Electron Fraction Calculation based on Density, Avagadro's #, Electrostatic Constant

glpg80

1. The problem statement, all variables and given/known data

A 2.0 mm diameter iron ball is charged to +48 nC. What fraction of its electrons have been removed? The density of iron is 7,870 kg/m3.


2. Relevant equations

Q = Ne; N = number of atoms in 1 mole, e is atomic charge, Q = point charge

N = Avagadro's Constant = 6.02E23

Proton Charge = 1.6e-19 C

Electron Charge = -1.6e-19 C

K = (9e9 Nm^2)/(C^2)

vector<E> = (K|q|)/(r^2)

A=4(pi)r^2

D=2r

55.845 is the atomic mass of Iron

3. The attempt at a solution

I know that either the surface area of a sphere, or the Area of the spherical metallic ball comes into play but i do not know which one? i know that electrons will go to the surface of the ball or protons will go to the surface of a ball, and that the conductor internally has an electric field of 0 N/C.

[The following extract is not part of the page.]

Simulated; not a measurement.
{"formula": "Gd2GeO5", "space_group": "Pnma", "property": "dielectric response", "method": {"name": "r²SCAN finite displacements for the vibrations and the Born charges, by forces and Berry phases, and HSE06 perturbation theory for the electronic permittivity, at 0 K, in its magnetic order and averaged over that order's domains", "program": "dft", "known_error": "In our tests of this method on magnetic insulators in which HSE06 gave a value, most of them with a U, the electronic permittivity was typically 5% from the measured one (12 crystals, whose mean errors reached 10%), and the static one typically 7% (15, many measured at room temperature, whose mean errors reached 21%)."}, "notes": ["The indices and the reflectance, at normal incidence, hold well below the gap and above the vibrations, and the polarisability is by Clausius and Mossotti's relation. A single permittivity is a mean over directions, and the single index and the reflectance follow from the mean electronic permittivity. The principal indices are listed lowest first, and the birefringence is their spread.", "Tensors have x along a and y in the plane of a and b, and a Born tensor is that of the atom at its site's listed position, with a row for each direction of the field. An element's sites are numbered in the structure's order.", "The listed frequencies are harmonic, at Γ and transverse, with each degenerate set given once. Stability away from Γ wasn't calculated.", "The remaining notes are on the crystal's structure and ground state.", "The gap in r²SCAN is typically 20 to 30% too narrow, by our tests.", "r²SCAN can choose the wrong magnetic order, or give one to a crystal that really has none."], "caution": "Some of these results are doubtful; see the notes after them.", "structure": {"cell": {"a": 10.435, "b": 3.758, "c": 11.086}, "sites": [["Gd", "4c", 0.1028, 0.25, 0.2181], ["Gd", "4c", 0.1368, 0.25, 0.5555], ["Ge", "4c", 0.1816, 0.25, 0.8754], ["O", "4c", 0.0186, 0.25, 0.841], ["O", "4c", 0.2232, 0.25, 0.033], ["O", "4c", 0.2652, 0.25, 0.7313], ["O", "4c", 0.268, 0.25, 0.3779], ["O", "4c", 0.4905, 0.25, 0.104]], "relaxed_in": "r²SCAN", "starting_structure": "a guess, made by putting other elements into another crystal's structure, and relaxing or resizing it with learned potentials"}, "values": {"static_permittivity": 14.3, "electronic_permittivity": 3.66, "ionic_permittivity": 10.6, "refractive_index": 1.91, "principal_refractive_indices": [1.9, 1.906, 1.934], "birefringence": 0.034, "reflectance_below_the_gap": 0.098, "electronic_polarisability_Å3_per_formula_unit": 12.2, "static_permittivity_tensor": [[12.0, 0, 0], [0, 18.2, 0], [0, 0, 12.7]], "electronic_permittivity_tensor": [[3.61, 0, 0], [0, 3.74, 0], [0, 0, 3.63]], "born_charges_e": [{"site": "Gd1", "mean": 3.96, "tensor": [[4.06, 0, -0.25], [0, 4.0, 0], [-0.43, 0, 3.83]]}, {"site": "Gd2", "mean": 3.8, "tensor": [[3.83, 0, 0.26], [0, 3.97, 0], [0.13, 0, 3.59]]}, {"site": "Ge", "mean": 3.76, "tensor": [[3.23, 0, 0.18], [0, 4.36, 0], [0.37, 0, 3.69]]}, {"site": "O1", "mean": -2.18, "tensor": [[-2.79, 0, -0.51], [0, -2.24, 0], [-0.46, 0, -1.52]]}, {"site": "O2", "mean": -2.3, "tensor": [[-1.92, 0, 0.1], [0, -2.27, 0], [0.05, 0, -2.71]]}, {"site": "O3", "mean": -2.34, "tensor": [[-2.21, 0, -0.07], [0, -2.4, 0], [-0.11, 0, -2.41]]}, {"site": "O4", "mean": -2.21, "tensor": [[-1.73, 0, 0.11], [0, -3.01, 0], [0.2, 0, -1.9]]}, {"site": "O5", "mean": -2.48, "tensor": [[-2.46, 0, -0.21], [0, -2.41, 0], [-0.28, 0, -2.56]]}], "infrared_active_frequencies_cm-1": [88, 94, 108, 115, 117, 138, 141, 164, 180, 183, 210, 218, 232, 247, 275, 283, 297, 298, 317, 347, 355, 365, 385, 395, 424, 460, 473, 483, 505, 523, 624, 636, 644, 692, 717, 794, 814], "permittivity_that_each_adds": [0.02, 0.02, 0.0, 0.04, 0.4, 0.01, 0.41, 0.07, 0.46, 0.86, 0.18, 0.62, 0.03, 0.17, 3.45, 0.54, 0.91, 0.06, 0.63, 0.32, 0.01, 0.02, 0.14, 0.4, 0.4, 0.01, 0.01, 0.02, 0.02, 0.01, 0.01, 0.1, 0.18, 0.01, 0.01, 0.07, 0.01], "other_optical_frequencies_cm-1": [69, 70, 75, 82, 82, 92, 103, 106, 107, 110, 126, 131, 134, 145, 146, 154, 159, 188, 196, 217, 226, 236, 237, 258, 280, 281, 289, 305, 316, 332, 342, 358, 359, 368, 373, 375, 383, 385, 426, 437, 445, 446, 447, 460, 501, 509, 530, 625, 626, 626, 632, 667, 675, 714, 776, 796], "highest_polar_longitudinal_frequency_cm-1": 831}, "measured": ["Measured on Gd2GeO5 (P21/c): refractive index 1.941."], "ground_state": {"method": "r²SCAN", "program": "dft", "energy_above_hull_meV_per_atom": 7, "magnetic_order": "ferrimagnetic", "kind_of_order_is_decided_in_this_method": false}, "notes_on_the_results": {"notes": ["Those differ slightly, which adds to the error of any difference between the runs, and can by itself fail a check.", "Perturbation theory here doesn't take r²SCAN with spin, so the electronic permittivity is HSE06's, on the same structure. The field's k-mesh was a little too coarse. So HSE06's response is corrected by half of the change that PBEsol shows from that mesh to a converged one, since HSE06's electronic permittivity changed by about that share in our tests. Uncorrected, the mean electronic permittivity is 3.62.", "Of the 10.6 that the ions add to the mean permittivity, 3.45 comes from the vibration at 275 cm⁻¹ (kinetic energy 86% O and 12% Gd), 0.91 from that at 297 cm⁻¹ (94% O) and 0.86 from that at 183 cm⁻¹ (46% Gd, 33% O and 21% Ge). The lowest vibration that adds 0.1 or more is at 117 cm⁻¹ (64% Gd, 23% O and 13% Ge), and adds 0.40. The polar vibrations' mean frequency, weighted by what each adds and taken over inverse squares, is 234 cm⁻¹.", "The lowest optical vibration's kinetic energy is 74% Gd and 18% O, and the highest one's 86% O and 13% Ge.", "The structure's symmetry forbids piezoelectricity.", "For comparison, the crystal was relaxed again and calculated wholly in PBEsol. Its volume there is 1.2% smaller. Its gap on the k-mesh is then 3.14 eV. That gives a mean electronic permittivity of 4.32 and a static one of 15.0, with the lowest vibration at 68 cm⁻¹. That relaxation, and any run in PBEsol with phonons or Berry phases, count in this record's times, but not in its values.", "The remaining notes are on the crystal's structure and ground state.", "The crystal lies 7 meV per atom above another structure of this formula, one from the Materials Project in space group P2_1/c.", "The magnetic order is undecided, since the lowest states are too close to rank with confidence.", "The gap depends on the order: in r²SCAN and on the same k-points, another state, with opposed spins and no net moment, has a gap that is 0.06 eV wider."]}, "run_times": {"this_property": ["r²SCAN finite-difference Γ-point phonons with their ground state (32 atoms, 24 k-points, spin-polarised): 32 min on 16 vCPUs (AMD EPYC).", "r²SCAN single point with Berry-phase polarisation, 129 runs (32 atoms, 36 k-points, spin-polarised): 19 to 75 s each on 16 vCPUs, summing to 64 min.", "HSE06 single point (32 atoms, 6 k-points, spin-polarised): 34 s on 16 vCPUs (AMD EPYC).", "HSE06 DFPT permittivity and Born charges with their ground state (32 atoms, 6 k-points, spin-polarised): 17 min on 32 vCPUs (Intel Xeon).", "PBEsol single point (32 atoms, 24 k-points, spin-polarised): 65 s on 4 vCPUs (AMD EPYC).", "PBEsol single point (32 atoms, 90 k-points, spin-polarised): 63 s on 16 vCPUs (AMD EPYC).", "PBEsol single point (32 atoms, 90 k-points, spin-polarised): 74 s on 16 vCPUs (Intel Xeon).", "PBEsol single point with band energies, 2 runs (32 atoms, 90 k-points, spin-polarised): 50 s (bands at 33 k-points) and 83 s (bands at 78 k-points) on 16 vCPUs (AMD EPYC).", "PBEsol DFPT permittivity and Born charges with their ground state (32 atoms, 6 k-points, spin-polarised): 5.5 min on 16 vCPUs (Intel Xeon).", "PBEsol DFPT permittivity and Born charges with their ground state (32 atoms, 24 k-points, further k-points of its own for the field's response, spin-polarised): 1.9 min on 16 vCPUs (AMD EPYC).", "PBEsol relaxation (32 atoms, 24 k-points, spin-polarised, 5 steps): 36 s on 16 vCPUs (AMD EPYC).", "PBEsol single point with band energies, 2 runs (32 atoms, 90 k-points, spin-polarised): 1.7 min (bands at 41 k-points) and 3.8 min (bands at 56 k-points) on 16 vCPUs.", "PBEsol DFPT Γ-point phonons, permittivity and Born charges with their ground state (32 atoms, 24 k-points, further k-points of its own for the field's response, spin-polarised): 4.2 min on 16 vCPUs (AMD EPYC).", "Together these used 41 vCPU-hours."]}}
"O47": [5.69, 4.29, 3.36], "O49": [10.56, 4.02, 7.86], "O50": [10.37, 5.33, 11.84], "O51": [1.53, 6.36, 2.15], "O54": [3.89, 7.69, 4.64], "O57": [4.29, 2.19, 6.56], "O59": [7.84, 6.04, 5.83], "O61": [3.97, 11.22, 8.86], "O63": [3.91, 5.63, 9.33], "O65": [6.88, 10.75, 9.24], "O66": [6.85, 0.0, 5.99], "O67": [8.65, 8.53, 9.56], "O69": [8.05, 6.72, 3.03], "O70": [0.74, 0.74, 9.74], "O71": [9.0, 7.55, 0.76], "O72": [8.53, 1.61, 7.75], "O74": [3.98, 8.3, 0.23], "O77": [1.58, 5.44, 7.23], "O78": [6.16, 2.72, 9.75], "O79": [-0.2, 7.94, 11.43], "O80": [7.83, 0.52, 11.53], "O82": [3.21, 2.32, 9.69], "O83": [6.5, 5.57, 8.35], "O84": [0.35, 8.9, 8.57], "O86": [2.2, 6.58, 11.37], "O88": [4.12, 5.63, 1.54], "O93": [10.18, 9.93, 11.39], "O96": [1.67, 11.13, 7.2], "O97": [5.36, 7.67, 9.91], "O99": [6.25, 6.56, 0.58], "O100": [2.69, 10.68, 2.38], "O102": [11.06, 6.68, 1.98], "O103": [10.9, 6.1, 4.87], "O104": [9.86, 10.65, 8.92], "O106": [5.77, 8.5, 6.98], "O107": [10.34, 2.25, 5.55], "O108": [7.05, 9.36, 11.69], "O110": [4.36, 5.66, 6.4], "Cu111": [5.56, 4.58, 9.63]}}, {"charge": "+1", "unpaired_electrons": 0, "carriers": "on or beside the defect", "lowest_of_the_charges_tried_at_fermi_levels": "above 1.62 eV and below 4.05 eV", "formation_energy_in_r2scan_ev": -0.95, "correction_included_in_hse06_ev": 0.2, "bonds_of_the_added_Cu": "O at 1.85, O at 1.85, O at 2.30, La at 3.19 Å", "other_minima": [{"uncorrected_energy_over_this_in_hse06_ev": 0.23, "unpaired_electrons": 0}], "unpaired_electrons_tried_in_either_method": [0, 2], "starts": {"HSE06": 3, "r²SCAN": 25}, "largest_force_ev_per_angstrom": 0.014, "relaxed_positions_of_atoms_that_moved_over_0.15_angstrom": {"Hf1": [10.77, 8.61, 1.09], "Hf3": [9.32, 5.56, 1.75], "Hf5": [8.67, 1.23, 5.68], "Hf6": [4.15, 6.55, 11.32], "Hf7": [7.17, 8.14, 1.6], "Hf8": [5.9, 4.56, 1.33], "Hf10": [10.71, 8.72, 9.72], "Hf14": [8.37, 10.47, 10.58], "Hf17": [5.0, 6.93, 8.06], "Hf20": [2.59, 6.71, 5.83], "La21": [7.64, 6.72, 10.53], "La22": [3.27, 3.95, 7.84], "La23": [8.04, 9.54, 7.35], "La24": [10.8, 2.26, 2.95], "La25": [4.99, 10.05, 10.75], "La26": [6.09, 1.15, 7.88], "La29": [5.9, 10.08, 4.36], "La30": [3.16, 8.08, 2.22], "La31": [8.3, 4.32, 7.25], "La32": [3.68, 9.89, 7.01], "La34": [10.78, 1.44, 8.4], "La35": [1.39, 6.84, 9.16], "La37": [8.36, 2.9, 11.24], "La38": [5.5, 2.27, 4.52], "La39": [11.92, 4.21, 5.87], "La40": [5.92, 6.38, 4.5], "O41": [1.54, 5.58, 4.54], "O42": [7.32, 2.79, 5.75], "O43": [3.04, 7.78, 7.57], "O44": [3.99, 11.08, 5.17], "O47": [5.65, 4.35, 3.35], "O49": [10.58, 4.01, 7.87], "O50": [10.36, 5.33, 11.83], "O51": [1.52, 6.35, 2.17], "O52": [5.63, 8.32, 2.85], "O54": [3.83, 7.54, 4.51], "O57": [4.3, 2.22, 6.53], "O58": [7.83, 4.65, 0.71], "O59": [7.85, 6.04, 5.8], "O61": [3.97, 11.27, 8.88], "O63": [3.69, 5.83, 9.31], "O65": [6.87, 10.74, 9.23], "O66": [6.88, -0.03, 5.99], "O67": [8.63, 8.52, 9.57], "O69": [8.04, 6.74, 3.03], "O70": [0.75, 0.76, 9.76], "O71": [9.0, 7.57, 0.77], "O72": [8.55, 1.61, 7.74], "O74": [3.96, 8.3, 0.15], "O76": [5.06, 4.56, 11.28], "O77": [1.58, 5.43, 7.23], "O79": [-0.22, 7.93, 11.43], "O80": [7.85, 0.51, 11.56], "O82": [3.18, 2.38, 9.73], "O83": [6.57, 5.72, 8.36], "O84": [0.32, 8.92, 8.57], "O86": [2.16, 6.6, 11.4], "O88": [4.08, 5.6, 1.46], "O92": [10.82, 6.72, 9.25], "O93": [10.18, 9.94, 11.39], "O96": [1.67, 11.15, 7.22], "O97": [5.37, 7.71, 9.9], "O99": [6.23, 6.6, 0.59], "O100": [2.71, 10.7, 2.35], "O102": [11.05, 6.69, 1.97], "O103": [10.89, 6.09, 4.87], "O104": [9.84, 10.65, 8.93], "O106": [5.73, 8.49, 6.95], "O107": [10.33, 2.27, 5.53], "O108": [7.03, 9.38, 11.7], "O110": [4.36, 5.66, 6.42], "Cu111": [6.12, 4.18, 9.27]}}, {"charge": "0", "unpaired_electrons": 1, "carriers": "on or beside the defect", "formation_energy_in_r2scan_ev": 2.58, "bonds_of_the_added_Cu": "O at 2.01, O at 2.07, O at 2.28, La at 3.03 Å", "atoms_with_most_spin": [{"atom": "Cu111", "spin": 0.38}, {"atom": "O78", "spin": 0.1, "from_the_added_atom_angstrom": 2.1, "bonds": "Hf at 2.02, Cu at 2.07, La at 2.35, La at 2.46 Å"}], "other_minima": [{"uncorrected_energy_over_this_in_hse06_ev": 0.35, "unpaired_electrons": 1}], "unpaired_electrons_tried_in_either_method": [1], "starts": {"HSE06": 3, "r²SCAN": 23}, "largest_force_ev_per_angstrom": 0.012, "relaxed_positions_of_atoms_that_moved_over_0.15_angstrom": {"Hf1": [10.77, 8.6, 1.08], "Hf3": [9.32, 5.56, 1.75], "Hf5": [8.66, 1.24, 5.68], "Hf6": [4.14, 6.56, 11.3], "Hf7": [7.16, 8.14, 1.6], "Hf8": [5.89, 4.56, 1.32], "Hf10": [10.71, 8.72, 9.7], "Hf14": [8.37, 10.47, 10.59], "Hf17": [5.02, 6.93, 8.05], "Hf20": [2.58, 6.71, 5.82], "La21": [7.63, 6.71, 10.51], "La22": [3.29, 3.93, 7.79], "La23": [8.03, 9.56, 7.36], "La24": [10.79, 2.26, 2.96], "La25": [4.99, 10.07, 10.75], "La26": [6.07, 1.22, 7.92], "La29": [5.9, 10.09, 4.37], "La30": [3.14, 8.09, 2.21], "La31": [8.21, 4.33, 7.29], "La32": [3.69, 9.91, 7.03], "La34": [10.77, 1.46, 8.38], "La35": [1.39, 6.84, 9.14], "La37": [8.34, 2.89, 11.24], "La38": [5.5, 2.27, 4.52], "La40": [5.91, 6.38, 4.48], "O41": [1.52, 5.57, 4.54], "O42": [7.38, 2.82, 5.64], "O43": [3.03, 7.8, 7.54], "O44": [3.94, 10.99, 5.12], "O47": [5.62, 4.36, 3.34], "O49": [10.56, 4.0, 7.87], "O50": [10.36, 5.34, 11.83], "O51": [1.52, 6.36, 2.16], "O52": [5.62, 8.33, 2.85], "O54": [3.8, 7.44, 4.44], "O57": [4.2, 2.13, 6.46], "O58": [7.82, 4.66, 0.72], "O59": [7.84, 6.04, 5.79], "O61": [3.95, 11.28, 8.9], "O63": [3.7, 5.84, 9.29], "O65": [6.88, 10.77, 9.23], "O66": [6.85, 0.01, 5.98], "O67": [8.63, 8.53, 9.57], "O69": [8.03, 6.73, 3.02], "O70": [0.74, 0.76, 9.75], "O71": [9.0, 7.58, 0.78], "O72": [8.53, 1.63, 7.72], "O74": [3.95, 8.3, 0.14], "O76": [5.09, 4.56, 11.24], "O77": [1.58, 5.44, 7.21], "O78": [6.3, 2.29, 9.99], "O79": [-0.22, 7.93, 11.42], "O80": [7.91, 0.49, 11.61], "O83": [6.67, 5.88, 8.41], "O84": [0.31, 8.91, 8.56], "O86": [2.16, 6.6, 11.38], "O88": [4.06, 5.57, 1.42], "O92": [10.82, 6.71, 9.24], "O93": [10.19, 9.94, 11.37], "O96": [1.66, 11.15, 7.22], "O97": [5.33, 7.75, 9.89], "O99": [6.21, 6.61, 0.58], "O100": [2.68, 10.73, 2.31], "O102": [11.05, 6.69, 1.97], "O103": [10.88, 6.09, 4.88], "O104": [9.84, 10.66, 8.92], "O105": [6.1, 2.46, 1.0], "O106": [5.72, 8.51, 6.91], "O107": [10.37, 2.22, 5.54], "O108": [7.03, 9.39, 11.7], "O110": [4.37, 5.68, 6.41], "Cu111": [5.97, 4.16, 9.18]}}, {"charge": "−1", "unpaired_electrons": 0, "carriers": "on or beside the defect", "lowest_of_the_charges_tried_at_fermi_levels": "above 4.05 eV", "formation_energy_in_r2scan_ev": 5.37, "correction_included_in_hse06_ev": -0.08, "bonds_of_the_added_Cu": "O at 2.08, O at 2.17, Hf at 2.89, La at 3.12, La at 3.17, La at 3.29 Å", "other_minima": [{"uncorrected_energy_over_this_in_hse06_ev": 0.2, "unpaired_electrons": 0}], "unpaired_electrons_tried_in_either_method": [0], "starts": {"HSE06": 3, "r²SCAN": 19}, "largest_force_ev_per_angstrom": 0.04, "relaxed_positions_of_atoms_that_moved_over_0.15_angstrom": {"Hf6": [4.3, 6.65, 11.64], "Hf13": [4.65, 2.48, 11.23], "La21": [8.01, 6.75, 10.64], "La22": [3.58, 4.0, 7.47], "La30": [3.17, 8.18, 2.55], "La32": [3.21, 9.57, 7.23], "La40": [5.7, 6.04, 4.52], "O44": [3.73, 10.8, 5.45], "O59": [7.85, 5.91, 5.57], "O63": [5.53, 5.48, 6.87], "O76": [4.81, 4.5, 11.64], "O78": [6.2, 2.57, 9.85], "O91": [3.14, 2.32, 0.83], "O97": [4.64, 7.81, 9.91], "O99": [6.35, 6.54, 0.6], "O110": [3.63, 4.82, 5.17], "Cu111": [5.63, 4.67, 9.73]}}]}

I also know that the density of the iron ball comes into play but have failed at connecting density with charge or even if there is a connection.

I know that it will be a fraction of two things over one another since it is asking for a comparison.

I know that 48nC is 3E11 electrons.

i attempted to solve for E as a vector but got an answer that is way off by more than double.

Q = Ne (6.02E23)(55.845)(1.6E-19) = 5.38E6

I then treated the ball and some other point source as a capacitor using the area of the surface of the sphere, plugging and chugging from this point on but got an incorrect number.

i dont know how to start or tackle this problem :(

ideasrule

You just need to find out how many electrons there are in total. So how heavy is a 2.0 mm iron ball? How many atoms does it contain? How many electrons are there per atom?

glpg80

ok, so mass and volume relate to density. i need to find the volume of a 2mm iron ball.

V = (4/3)(pi)((0.001m)^3) = 4.19E-9

(7870kg/m^3)(4.19E-9m^3), meters cancel and 3.2976E-5kg = mass

how many atoms does it contain?

(3.2976E-5 kg)/(0.055845 kg/mol) = 1.84E-6 mol

(1.84E-6 mol)(6.022E23 atoms/mol) = 1.11E18 atoms

ideasrule

It would be, except you divided 3.2976E-5 kg by 55.845, which is in g/mol.

glpg80

ok, fixed the improper units conversion, kg cancels and mol becomes the correct unit which is then used to calculate the number of atoms, which is 1.11E18

glpg80

Iron has:

29 electrons
29 protons
30 neutrons

the iron ball was charged to +48E-9 C

(+48E-9)/(-1.6E-19) = -3E11 Number of Electrons from the Electrical Charge

To account for the Electrons in an atom of iron; (1.11E18 atoms)(29 Electrons per atom) = 3.219E19 Electrons total

present it as a fraction= (-3E11)/(3.219E19) = -9.32E-9; no units.

(web assign claims the correct answer for Iron is 3.24E-11 with no units. Web Assign changes the metals and the Densities each time a new browser is opened and it is now getting late - i will have to do this over with another example)

i still need help in solving this please. i do not know where i am messing up. i am stuck :(